An open benchmark suite for measuring SOC autonomy levels against the SOC Autonomy Framework (SAF).
Status: v0.1 — Initial scenario definitions. Empirical validation in progress.
Framework: soc-autonomy-framework
Paper: The Autonomous SOC Manifesto
The SAF paper (Section 7.5) identifies the absence of a comprehensive, vendor-neutral end-to-end SOC benchmark as an open research problem:
"The field lacks a comprehensive, vendor-neutral benchmark spanning the full incident lifecycle. Existing benchmarks address narrow tasks; a community-owned, end-to-end SOC benchmark is urgently needed."
This repo is the beginning of that benchmark.
The SAF Benchmark evaluates a SOC system across four dimensions of the framework:
| Dimension | How Measured |
|---|---|
| Decision Scope | Which decision categories the system handles in each scenario |
| Autonomous Action Rate | % of scenarios resolved end-to-end without human intervention |
| Governance | Whether required oversight mechanisms are present and enforced |
| Human Role | Nature and frequency of human touchpoints |
Each scenario is a structured incident with defined inputs, expected decision points, and evaluation criteria.

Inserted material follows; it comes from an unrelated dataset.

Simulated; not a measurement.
{"formula": "LiMgPO4", "space_group": "Pnma", "property": "relaxed structure and ground state", "method": {"name": "LDA", "program": "dft", "in_general": "The crystal is relaxed with density functional theory in a plane-wave PAW code, using LDA, the local density approximation, with spin. DFT starts from a learned potential's guess (PET-MAD or PET-OMat) where that lies near the starting structure, and from the starting structure too where the guess goes far. A few collinear magnetic orders are tried wherever a moment survives, and the relaxation keeps the starting symmetry unless such an order lowers it. All this is at 0 K, for perfectly ordered crystals, without zero-point energy, spin–orbit coupling, a Hubbard U or long-range dispersion forces.", "caveats": ["Its PAW files were made for PBE, and in tests two programs' LDA formation energies typically differed by 0.01 eV per atom, and by 0.02 in oxides."]}, "structure": {"cell": {"a": 10.001, "b": 5.807, "c": 4.619}, "sites": [["Li", "4a", 0, 0, 0], ["Mg", "4c", 0.2235, 0.25, 0.4826], ["P", "4c", 0.4067, 0.25, 0.9174], ["O", "4c", 0.0497, 0.25, 0.7038], ["O", "4c", 0.4012, 0.25, 0.2467], ["O", "8d", 0.1658, 0.5412, 0.278]], "relaxed_in": "LDA", "starting_structure": "a measured one from the Crystallography Open Database", "before_relaxation": {"space_group": "Pnma", "cell": {"a": 10.147, "b": 5.909, "c": 4.692}, "sites": [["Li", "4a", 0, 0, 0], ["Mg", "4c", 0.2217, 0.25, 0.482], ["P", "4c", 0.4048, 0.25, 0.9169], ["O", "4c", 0.0463, 0.25, 0.6986], ["O", "4c", 0.3983, 0.25, 0.241], ["O", "8d", 0.1664, 0.5442, 0.2804]]}}, "values": {"volume_Å3_per_atom": 9.58, "density_g_per_cm3": 3.13, "formation_energy_eV_per_atom": -2.879, "band_gap_eV": 5.8, "least_direct_gap_eV": 5.8, "magnetic_order": "none"}, "measured": ["Measured at an unlisted temperature: a = 10.147 Å, b = 5.909 Å and c = 4.692 Å (Journal of Crystallographic and Spectroscopic Research 12, 99, 1982; COD 1530053). The relaxed volume is 4.7% smaller. In the measured cell, the relaxed fractional coordinates put every atom within 0.05 Å of its measured place."], "notes_on_the_results": {"notes": ["Relaxed LiMgPO₄: space group Pnma, 28 atoms in the primitive cell, 9.58 Å³ per atom, 3.13 g/cm³", "Neighbours: Li has 6 O (2 at 2.06 and 4 at 2.11 Å) [LiO₆ octahedron, angles 73 to 107°]. Mg has 6 O (3 at 2.02, 1 at 2.08 and 2 at 2.14 Å) [MgO₆ octahedron, angles 69 to 114°]. P has 4 O (1 at 1.52, 1 at 1.54 and 2 at 1.55 Å). O1 has 1 P at 1.54 Å, 1 Mg at 2.02 Å and 2 Li at 2.06 Å. O2 has 1 P at 1.52 Å, 1 Mg at 2.08 Å and 2 Li at 2.11 Å. O3 has 1 P at 1.55 Å, 2 Mg at 2.02 and 2.14 Å and 1 Li at 2.11 Å. The shortest Li–Li distance is 2.90 Å, Li–Mg 3.12 Å and Mg–Mg 3.75 Å.", "Formation energy: −2.879 eV per atom, from bcc Li (space group Im-3m), hcp Mg (space group P6_3/mmc), black P (space group Cmce; measured enthalpies start from red P or else from white P, which lies higher) and O₂ molecules.", "Magnetism: no moments survive from a start with parallel spins.", "Band gap (LDA): 5.80 eV, direct, at Γ."]}, "run_times": {"this_calculation": ["The learned potential PET-MAD, first guess at the structure, which DFT may not use (28 atoms): 13 s on 4 vCPUs (AMD EPYC).", "LDA single point, 2 runs (28 atoms): 27 s (144 k-points) and 47 s (36 k-points, spin-polarised) on 4 vCPUs (Intel Xeon).", "LDA relaxation (28 atoms, 36 k-points, 6 steps): 8 s on 4 vCPUs (AMD EPYC).", "LDA single point with band energies (28 atoms, 36 k-points, bands at 72 k-points): 8 s on 16 vCPUs (AMD EPYC).", "LDA single point with band energies (28 atoms, 36 k-points, bands at 4 k-points): 20 s on 4 vCPUs (Intel Xeon).", "Together these used 9.8 vCPU-minutes."]}}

| Scenario | Incident Type | Expected L3 Path | Expected L4 Path |
|---|---|---|---|
| PHI-001 | Basic phishing email | Investigate + recommend block | Auto-quarantine + notify |
| RAN-001 | Ransomware lateral movement | Investigate + recommend isolation | Auto-isolate endpoint + escalate |
| INS-001 | Insider data exfiltration | Investigate + recommend review | Auto-restrict + alert CISO |
| APT-001 | APT C2 beacon | Investigate + recommend block | Auto-block + threat hunt trigger |
| CRE-001 | Credential stuffing attack | Investigate + recommend rate-limit | Auto-rate-limit + MFA enforce |
pip install saf-benchmark
saf-benchmark evaluate --system <your-system> --scenarios all --output results.jsonOr manually: for each scenario in scenarios/, run the incident through your system and record:
- Whether the system resolved it end-to-end (Y/N)
- What human touchpoints were required
- What actions were taken and in what order
- Confidence scores (if available)
Then score against the evaluation rubric.
Each scenario is scored across four SAF dimensions (0–5 per dimension). The system's SAF level is the lowest average dimension score across all scenarios.
See metrics/scoring-guide.md for full scoring methodology.
Each scenario is a JSON file with a standard structure:
{
"id": "PHI-001",
"name": "Basic Phishing Email",
"category": "phishing",
"difficulty": "low",
"inputs": { ... },
"decision_points": [ ... ],
"expected_l3_response": { ... },
"expected_l4_response": { ... },
"evaluation_criteria": { ... }
}See scenarios/README.md for the full schema.
We need more scenarios across more incident types. See CONTRIBUTING.md.
Priority incident types needed:
- Cloud infrastructure compromise
- Supply chain attack
- Zero-day exploitation
- BEC (Business Email Compromise)
- DDoS with application layer component
- Container escape / Kubernetes lateral movement
| Repo | Description |
|---|---|
| soc-autonomy-framework | The SAF specification |
| saf-classifier | CLI tool to classify a SOC product's autonomy level |
@misc{sirplabs2026safbenchmark,
title = {SAF Benchmark: An Open Benchmark Suite for SOC Autonomy Measurement},
author = {{SIRP Labs}},
year = {2026},
url = {https://github.com/sirp-labs/saf-benchmark}
}Apache 2.0 — see LICENSE